Answer these from the JupyterHub setup text:
(a) What replica count is the jupyter deployment config scaled to in order to start the pod?
(b) Which configmap is edited to update the JupyterHub configuration?
(c) Which directory service was used for authentication?

* [PAGE EXTRACT]
* * *
Now we are ready to spin up our jupyterhub pod. We can have the route and access to the UI after the pod starts and passes the readiness probe.

oc -n datascience scale dc/jupyter --replicas=1
oc -n datascience get route jupyter -o jsonpath="{.spec.host}"

To remove all the resources that has been created so far, run;

oc -n datascience delete all,configmap,pvc,serviceaccount,rolebinding -l app=jupyter

To update jupyterhub configuration and restart the pod, run;

oc -n datascience edit cm/jupyter-cfg
oc delete pod -l deploymentconfig=jupyter

More JupyterHub Configurations

There are more configuration details in the configmap that need to be mentioned.

Authentication and Authorization

For authentication purposes, I used Active Directory service and configured official ldapauthenticator according to my environment. This configuration also enables us to authorize users in accordance with their membership information in AD.
* * *
* [DATASET]
Properties predicted by machine learning for materials that may not exist (not calculations).

We ran ML-DFT (r2SCAN) on Y₂PdSn₃ [Cm] and found that its formation energy from the elements is -0.72 eV atom⁻¹. We ran ML-DFT (r2SCAN) on CsScSnO₄ [Pmc2₁] and found that its formation energy from the elements is -2.51 eV atom⁻¹. We ran ML-r2SCAN+U on NaNb₃O₅(PO₄)₂ [P1] and found that its formation energy from the elements is -2.74 eV atom⁻¹. We ran ML-r2SCAN+rVV10 on Y(SH)₂I [P2₁/m] and found that its formation energy from the elements is -1.13 eV atom⁻¹. When YLuO2S [Imma] is calculated with ML-DFT (r2SCAN), the formation energy from the elements is -3.44 eV atom⁻¹. We ran ML-hybrid DFT (HSE06) on RbMg₂Nb₃O₁₀ [P4/mmm] and found that its formation energy from the elements is -2.72 eV atom⁻¹. We ran ML-DFT (r2SCAN) on V₁₆Ge₇CO₅₆ [R-3] and found that its formation energy from the elements is -2.23 eV atom⁻¹. We ran ML-DFT (r2SCAN) on Zr₄TaRu₅ [P4/mmm] and found that its formation energy from the elements is -0.63 eV atom⁻¹. When Ca₃Mo₃Ir₂Ru₅O₂₂ [Cc] is calculated with ML-r2SCAN+rVV10, the formation energy from the elements is -1.81 eV atom⁻¹. We ran ML-PBE0 on Pb₂₄Ca₇ZnO₃₂ [R3m] and found that its formation energy from the elements is -1.48 eV atom⁻¹. We ran ML-DFT (r2SCAN) on Ca₂Zr₇GaFeN₁₁ [P-4m2] and found that its formation energy from the elements is -1.60 eV atom⁻¹. When Ag₂Cd₃O₄ [P1] is calculated with ML-DFT (r2SCAN), the formation energy from the elements is -0.79 eV atom⁻¹. When Lu₂TaNbNi₂Os [P1] is calculated with ML-DFT (r2SCAN), the formation energy from the elements is -0.34 eV atom⁻¹. When Co₆₄Al₃₁GeN₃₂ [P-6m2] is calculated with ML-DFT (r2SCAN), the formation energy from the elements is -0.39 eV atom⁻¹. When Cs₃Ag₂ScCl₈ [P-3m1] is calculated with ML-r2SCAN+rVV10, the formation energy from the elements is -1.94 eV atom⁻¹. When Hf₂ZnB₂ [Cmmm] is calculated with ML-DFT (r2SCAN), the formation energy from the elements is -0.73 eV atom⁻¹. We ran ML-DFT (r2SCAN) on Ni₃Sn₂Sb [Cmcm] and found that its formation energy from the elements is -0.22 eV atom⁻¹. When Sr2Be3Si5 [P-3m1] is calculated with ML-DFT (r2SCAN), the formation energy from the elements is -0.22 eV atom⁻¹. When ZnMn₅S₈ [F-43m] is calculated with ML-r2SCAN+D4, the formation energy from the elements is -0.92 eV atom⁻¹. When Ba₃SbO₆ [R-3] is calculated with ML-DFT (r2SCAN), the formation energy from the elements is -2.37 eV atom⁻¹. When Ag₂CdGeSe₂Te₂ [Fmm2] is calculated with ML-DFT (r2SCAN), the formation energy from the elements is -0.28 eV atom⁻¹. When Sr₂PdAuN [P4/mmm] is calculated with ML-DFT (r2SCAN), the formation energy from the elements is -0.67 eV atom⁻¹. When spinel Lu₂MgSe₄ is calculated with ML-DFT (r2SCAN), the formation energy from the elements is -1.93 eV atom⁻¹. When BaCuP [R3c] is calculated with ML-DFT (r2SCAN), the formation energy from the elements is -0.85 eV atom⁻¹.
- In4Y3Ca3P3O9 (P-1, no. 2), temperature: 300 K: ML-r2SCAN meta-GGA four phonon percent of heat carrying phonons scattering 12.1
- Fe2Al2Gd3LaO12 (Pnma, no. 62), temperature: 300 K: ML-r2SCAN meta-GGA four phonon percent of heat carrying phonons scattering 5.04
- InCuLiF6 (C2/c, no. 15), temperature: 300 K: ML-r2SCAN+U four phonon percent of heat carrying phonons scattering 10.3
- Fr2NaLuBr6 (Fm-3m), at 300 K: ML-r2SCAN+rVV10 four phonon percent of heat carrying phonons scattering 23.7
- Li6In4Sb2Mo2O19 (Cm, no. 8), temperature: 300 K: ML-r2SCAN meta-GGA four phonon percent of heat carrying phonons scattering 5.31
- Zn2HgTe3 (Cmc21, no. 36), temperature: 300 K: ML-r2SCAN+rVV10 four phonon percent of heat carrying phonons scattering 25.2
- ordered GaSb0.5P0.5 (I-42d, no. 122), temperature: 300 K: ML-r2SCAN+rVV10 four phonon percent of heat carrying phonons scattering 10.3
- Sr2CuAs2O8 (C2/m, no. 12), temperature: 300 K: ML-r2SCAN meta-GGA four phonon percent of heat carrying phonons scattering 22.1
- SnGa4Sb2S (I-42m, no. 121), temperature: 300 K: ML-r2SCAN+rVV10 four phonon percent of heat carrying phonons scattering 11.6
- ScVWO7 (R-3m), at 300 K: ML-r2SCAN meta-GGA four phonon percent of heat carrying phonons scattering 32.2
- Mn4PbO8 (C2/m, no. 12), temperature: 300 K: ML-r2SCAN+U four phonon percent of heat carrying phonons scattering 10.5
- RhZnF6 (R-3, no. 148), temperature: 300 K: ML-r2SCAN+U four phonon percent of heat carrying phonons scattering 11.0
Machine-learning estimates for known or invented materials (not first-principles results).

compound, symmetry, method, lowest volume plasmon energy Ep [eV]
NaTi3Ag4, R-3m, ML-r²SCAN, 10
yttrium iridium hafnium silicide YIrHfSi2, "P4/nmm, tetragonal", ML-r²SCAN, 18
Hf-Ti-In compound HfTi4In, "C2/m, monoclinic", ML-r²SCAN, 16
yttrium palladium copper silicide Y4PdCu2Si, "R-3m, rhombohedral", ML-r²SCAN, 13
tantalum gallium carbide Ta4GaC3, "P63/mmc, hexagonal", ML-r²SCAN, 22
lutetium rhodium phosphide Lu3Rh4P4, "Immm, orthorhombic", ML-r²SCAN, 19
potassium cerium selenide KCe2Se6, "Immm, orthorhombic", ML-r2SCAN+rVV10, 15
Sc-Pd compound Sc3Pd, "Immm, orthorhombic", ML-r²SCAN, 12
lanthanum rhodium gold sulfide LaRh2Au2S2, "I-42m, tetragonal", ML-r²SCAN, 15
La-Sn-Zn-Ga compound La2SnZn3Ga4, "P-4m2, tetragonal", ML-r²SCAN, 13
calcium iridium boride Ca2Ir2B, "Immm, orthorhombic", ML-r²SCAN, 11
InAg6Al5, Pbcm, ML-r²SCAN, 12
La-Pt-Zn compound LaPt3Zn2, "P6/mmm, hexagonal", ML-r²SCAN, 11
Sc-Pt-Rh compound Sc8Pt2Rh, "C2/m, monoclinic", ML-r²SCAN, 13
Ti3Fe2Pt, P4/mmm, ML-r²SCAN, 14
Hf2SiC, "P63/mmc, hexagonal", ML-r²SCAN, 19
Cu-Pt-Al compound Cu5PtAl2, "Pbam, orthorhombic", ML-r²SCAN, 17
VLaMo, I4mm, ML-r²SCAN, 11
Zr-Zn-In-Co compound Zr5Zn3In2Co10, "Pm, monoclinic", ML-r²SCAN, 15
Sc12Si2Sb4Se3S3, "R3, rhombohedral", ML-r²SCAN, 17
Ba7SrCu2Ag3, P-1, ML-r2SCAN+rVV10, 7
Pd-Ti compound Pd2Ti, "C2/m, monoclinic", ML-r²SCAN, 10
AcMgAu2Ge, I-4m2, ML-r²SCAN, 12
Zr2GeGdO, "P4/mmm, tetragonal", ML-r2SCAN+rVV10, 15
ML-estimated melting temperature T_m [W$_2$CF$_8$] = 593 kelvins

ML-estimated melting temperature T_m [Ba$_5$Os$_2$O$_9$] = 2057 kelvins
* * *
* [SOLUTION TO THE PROBLEM]
(a) 1 (--replicas=1)
(b) jupyter-cfg (cm/jupyter-cfg)
(c) Active Directory